Problem 1. Find the Lagrangian of the 3D pendulum.
Let a particle of mass $m$ be hung at the end of a pendulum rod that is $l$ meters long. The position of the particle is given by $(l, \theta, \phi)$ in spherical coordinates. In Cartesian coordinates, it is given by $$r = (l\sin\theta\cos\phi, l\sin\theta\sin\phi, l\cos\theta).$$ As such the potential energy of the system is $mgl\cos\theta$. To find the kinetic energy we need to have the square of the velocities as well $$\begin{aligned} \dot{x}^2 &= l^2(\dot{\theta}^2\cos^2\theta\cos^2\phi + \dot{\phi}^2\sin^2\theta\sin^2\phi - \frac{\dot{\theta}^2\dot{\phi}^2}{32}\sin^2(2\theta)\sin^2(2\phi)) \\ \dot{y}^2 &= l^2(\dot{\theta}^2\cos^2\theta\sin^2\phi + \dot{\phi}^2\sin^2\theta\cos^2\phi + \frac{\dot{\theta}^2\dot{\phi}^2}{32}\sin^2(2\theta)\sin^2(2\phi)) \\ \dot{z}^2 &= l^2\dot{\theta}^2\sin^2\theta \\ \end{aligned}$$ So by doing some more algebra we can deduce that $\dot{r}^2 = l^2(\dot{\theta}^2 + \dot{\phi}^2\sin^2\theta).$ Therefore the Lagrangian is given by $$ L = \frac{1}{2}ml^2\left(\dot{\theta}^2 + \dot{\phi}^2\sin^2\theta\right) - mgl\cos\theta $$ which is what we wanted to find.
Problem 2. Find the Lagrangian of a 2D pendulum with a spring.

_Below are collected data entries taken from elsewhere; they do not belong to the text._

First-principles data

At the HSE level, Sr3La4O9 (Cc) shows a computed least direct gap of 5.33 eV and a computed band gap with spin-orbit coupling of 5.30 eV.

At the HSE level, CaS (P63/mmc) shows a computed least direct gap of 3.98 eV and a computed band gap with spin-orbit coupling of 3.64 eV. Experiment gives CaS (Fm-3m) a smallest direct gap of 5.3 eV. Experiment gives CaS (NaCl type, Fm-3m) a band gap of 4.43 eV (single crystal, 2 K, indirect, X conduction band to Γ valence band).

Ag3 Pd1 Zn6 in P21/m, #11 was studied in r2SCAN, where its states at the Fermi level equals 0.25 per eV per atom. Br5 Cs3 Fe1 in I4/mcm, #140 was studied in r2SCAN+U+rVV10, where its elastic constant (C11) equals 21.0 GPa, its elastic constant (C12) equals 8.1 GPa, its elastic constant (C13) equals 11.8 GPa, its elastic constant (C33) equals 23.0 GPa, its elastic constant (C44) equals 11.7 GPa and its elastic constant (C66) equals 8.9 GPa. Br6 Mn1 Ni1 Rb2 in Fm-3m, #225 was studied in r2SCAN+U+rVV10, where its magnetisation equals 0.12 T. 1212-type TlBa2YCu2O7 was studied in r2SCAN+U, where its energy above hull equals 0.0 meV/atom, its density equals 7.20 g/cm³ and its formation energy with spin-orbit coupling equals -2.124 eV/atom.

First-principles data

| Crystal | Space group | System | Theory | Remark | Result |
|---|---|---|---|---|---|
| rhombohedral tricalcium silicate | - | +0.5% axial strain in the [0001] direction | PBEsol | without LO-TO splitting | highest optical phonon frequency at Γ 941 cm^-1 |
| trigonal Sn2HfSSe5 | P3m1 | - | r2SCAN | - | computed VBM–CBM gap 0.9 eV |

Calculated properties

tetragonal Al3 Ir1 Ni1 Pt1 (P4mm, #99) by M06-SX => calculated band gap 0.00 eV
LuBiCl₆ [C2, monoclinic] by r2SCAN with the gap of HSE06, with independent particles -> film's extinction coefficient k at 193 nm 1.11, film's refractive index n at 193 nm 2.16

Computed values

Compound  Space group  Functional  Energy of formation of a 5 nm nanocrystal based on surface slabs optimised with an ML potential instead of DFT [eV/atom]
Na<sub>2</sub>Cu(C<sub>3</sub>H<sub>2</sub>O<sub>3</sub>N<sub>3</sub>)<sub>4</sub>·6H<sub>2</sub>O  P-1  r2SCAN+rVV10, with faces that a learned potential relaxed and DFT didn't  -0.840
SbTe<sub>3</sub>  P4/mmm  r2SCAN+rVV10, with faces that a learned potential relaxed and DFT didn't  0.118
Cs2In7Sb  P4mm  r2SCAN+rVV10, with faces that a learned potential relaxed and DFT didn't  -0.149
SrGa2As2  P2/m  r2SCAN+rVV10, with faces that a learned potential relaxed and DFT didn't  -0.655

{"formula": "tetragonal CsNaHgSe₂", "sg": "I-4m2, No. 119", "xc": "PET-OMat-S+D3(BJ) (machine-learned potential)", "remark": "without LO-TO splitting", "maximum zone-center phonon frequency (no LO-TO splitting) [1/cm]": 225}
{"formula": "tetragonal SrZrN₂", "sg": "P4/nmm, No. 129", "xc": "GGA-PBEsol", "lowest zone-center optical phonon frequency (negative if imaginary) [1/cm]": 76.54, "average lattice thermal conductivity at 300 K [W m-1 K-1]": 4.495, "in-plane (⊥ c) lattice thermal conductivity at 300 K [W m-1 K-1]": 4.884, "lattice thermal conductivity κ_L along c at 300 K [W m-1 K-1]": 3.717, "isotopically pure lattice thermal conductivity κ_pure at 300 K, averaged over x, y and z [W m-1 K-1]": 4.514}
{"formula": "orthorhombic potassium aurate(III) (KAuO₂)", "sg": "Cmcm, No. 63", "case": "-1.5% biaxial strain in the (001) plane", "xc": "r²SCAN", "lowest zone-center optical phonon frequency (negative if imaginary) [1/cm]": 76.58, "⟨ε_∞⟩": 3.559, "directionally averaged long-wavelength refractive index": 1.886}
{"formula": "hexagonal Mg₂PdAl", "sg": "P6₃/mmc, No. 194", "xc": "EAM (force field)", "shear modulus (VRH average) [GPa]": 17.94, "VRH-averaged elastic modulus E [GPa]": 49.05, "C11 [GPa]": 100.9, "C12 [GPa]": 72.60, "C13 [GPa]": 39.40, "C33 [GPa]": 72.00}
{"formula": "ScYPt2", "sg": "Amm2", "xc": "HSE", "electronic density of states near the Fermi level (within about 0.2 eV) [states/eV per atom]": 0.565, "avg. Fermi velocity v_F [10⁵ m/s]": 4.961}
{"formula": "tetragonal ordered Hf₀.₅Zr₀.₅Pt₂Ni", "sg": "I4/mmm, No. 139", "xc": "SG4", "average volume per atom [A^3/atom]": 14.8}
{"formula": "KTaO2", "sg": "P63/mmc", "xc": "HISS", "theoretical minimum direct energy gap [eV]": 2.475}
{"formula": "cubic CrAl", "sg": "Pm-3m, No. 221", "xc": "HSEsol", "remark": "not the ground state", "electronic density of states near the Fermi level (within about 0.2 eV) [states/eV per atom]": 0.219, "spin polarization around the Fermi energy [%]": -64.04, "highest spin moment of any atom [Bohr magnetons]": 2.949}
DFT results

Formula & Space group & System & Theory & Remark & Result & experiment \\
\hline
PbMg$_2$SiPAs$_3$ & P1 & - & WC & - & hole effective mass (harmonic mean over directions) 0.185 m0 & - \\
CuBiSeO & P4/nmm & biaxially strained by -0.75% in the (001) plane & PBEsol & doubtful & c-axis lattice thermal conductivity at 300 K 0.961 W/mK & unstrained CuBiSeO (P4/nmm): thermal conductivity = 1.3 W/(m K) (polycrystal, 97.5% dense, 295 K, less the electrons' part, laser flash with Debye-model heat capacity) \\
Li$_3$Na$_3$H$_4$At$_2$ & C222 & - & r2SCAN & - & density 3.999 g/cm3; mean NN distance 2.276 Å; unit-cell edge length a 6.218 Å; lattice constant b 11.01 Å; c-axis length 6.233 Å; average nearest-neighbor distance around Na (CN = 2) 2.392 Å & - \\
Al$_2$B$_3$N$_5$ & I$\bar{4}$m2 & - & PBEsol & without LO-TO splitting & highest phonon wavenumber at q = 0 (without LO–TO splitting) 1118 1/cm & - \\
GaNiTi & I4mm & - & r2SCAN & - & density of electronic states g(E) within roughly 0.2 eV on either side of the Fermi level 0.862 states/eV per atom; average v$_F$ 2.773 10⁵ m/s; Drude ħω_p (rms average over x, y and z) 3.920 eV; basal-plane Drude plasma energy ħω_p 3.566 eV; ħω_p,c 4.547 eV; direction-averaged resistivity scaling figure of merit (ρ$_{0λ}$) 11.86 10⁻¹⁶ Ω m² & - \\
TaZrSi$_2$ & Pmc2$_1$ & - & TM & - & mean atomic volume 16.1 Å3/atom & - \\
ordered Ga$_{0.4}$Al$_{0.6}$P & I$\bar{4}$m2 & - & HSE06 & - & calculated band-gap energy 2.30 eV & - \\
CH$_2$ClF & P2$_1$ & - & rVV10 & doubtful: two programs disagree under rVV10 & mean atomic volume 12.8 Å3/atom & volume = 13.39 Å³/atom (30 K, diffraction) \\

First-principles data

crystal & symmetry & case & method & result \\
\hline
SrGa2 & P6/mmm & (10-10) surface, ending in half a plane of Sr over Ga & DFT (r2SCAN) & E$_{vac}$ − E$_{F}$ 2.6 eV \\
FeSi-type manganese silicide & - & point defect V$_{\mathrm{Si}}^{0}$, Si-rich limit & DFT (r2SCAN) & formation energy E$_{f}$ 2.1 eV \\
K$_{2}$OHBr (100) surface & P2$_{1}$/m & outermost layer O, subsurface 2 K & DFT (r2SCAN) & surface formation energy 0.2 J/m² \\
CuAl3As2Se2 & P-4m2 & (114) surface, ending in CuAl3As2Se2 over CuAl3As2Se2 & DFT (r2SCAN) & outward displacement of the outermost As atoms relative to the slab centre 0.23 Å; outward displacement of the outermost Cu atoms relative to the slab centre -0.60 Å \\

Let the length of the unstretched spring be $\lambda$ and the length of the spring, as a function of time, be $l.$ As such, the Cartesian position of the mass $m$ at the end of the spring is given by $\vec{r} = (l\cos\theta, l\sin\theta).$ The velocity is $\vec{v}$ is given by $(\dot{l}\cos\theta - l\dot{\theta}\sin\theta, \dot{l}\sin\theta + l\dot{\theta}\cos{\theta})$ As such the kinetic energy is $$\begin{aligned} T &= \frac{1}{2}m[(\dot{l}\cos\theta - l\dot{\theta}\sin\theta)^2 + (\dot{l}\sin\theta + l\dot{\theta}\cos{\theta})^2] \\ &= \frac{1}{2}m(\dot{l}^2 - (\dot{l}^2 + l^2\dot{\theta}^2)\sin^2\theta - l\dot{l}\dot{\theta}\sin2\theta) \end{aligned}$$ As for the potential energy, we have the gravitational energy which is $mgy = mgl\sin\theta.$ Since the spring is $\lambda$ meters long normally, when it is $l$ meters long is it either being compressed or stretched by $|l - \lambda|$ meters. Therefore the potential energy of the spring is $\frac{1}{2}k(l - \lambda)^2$ if the spring's constant is $k.$ So $U = mgl\sin\theta + \frac{1}{2}k(l - \lambda)^2.$ Since the Lagrangian is the difference between $T$ and $U$, then $$L = \frac{1}{2}m(\dot{l}^2 - (\dot{l}^2 + l^2\dot{\theta}^2\sin^2\theta) - l\dot{l}\dot{\theta}\sin2\theta) - mgl\sin\theta - \frac{1}{2}k(l - \lambda)^2.$$ Which is what we wanted to find.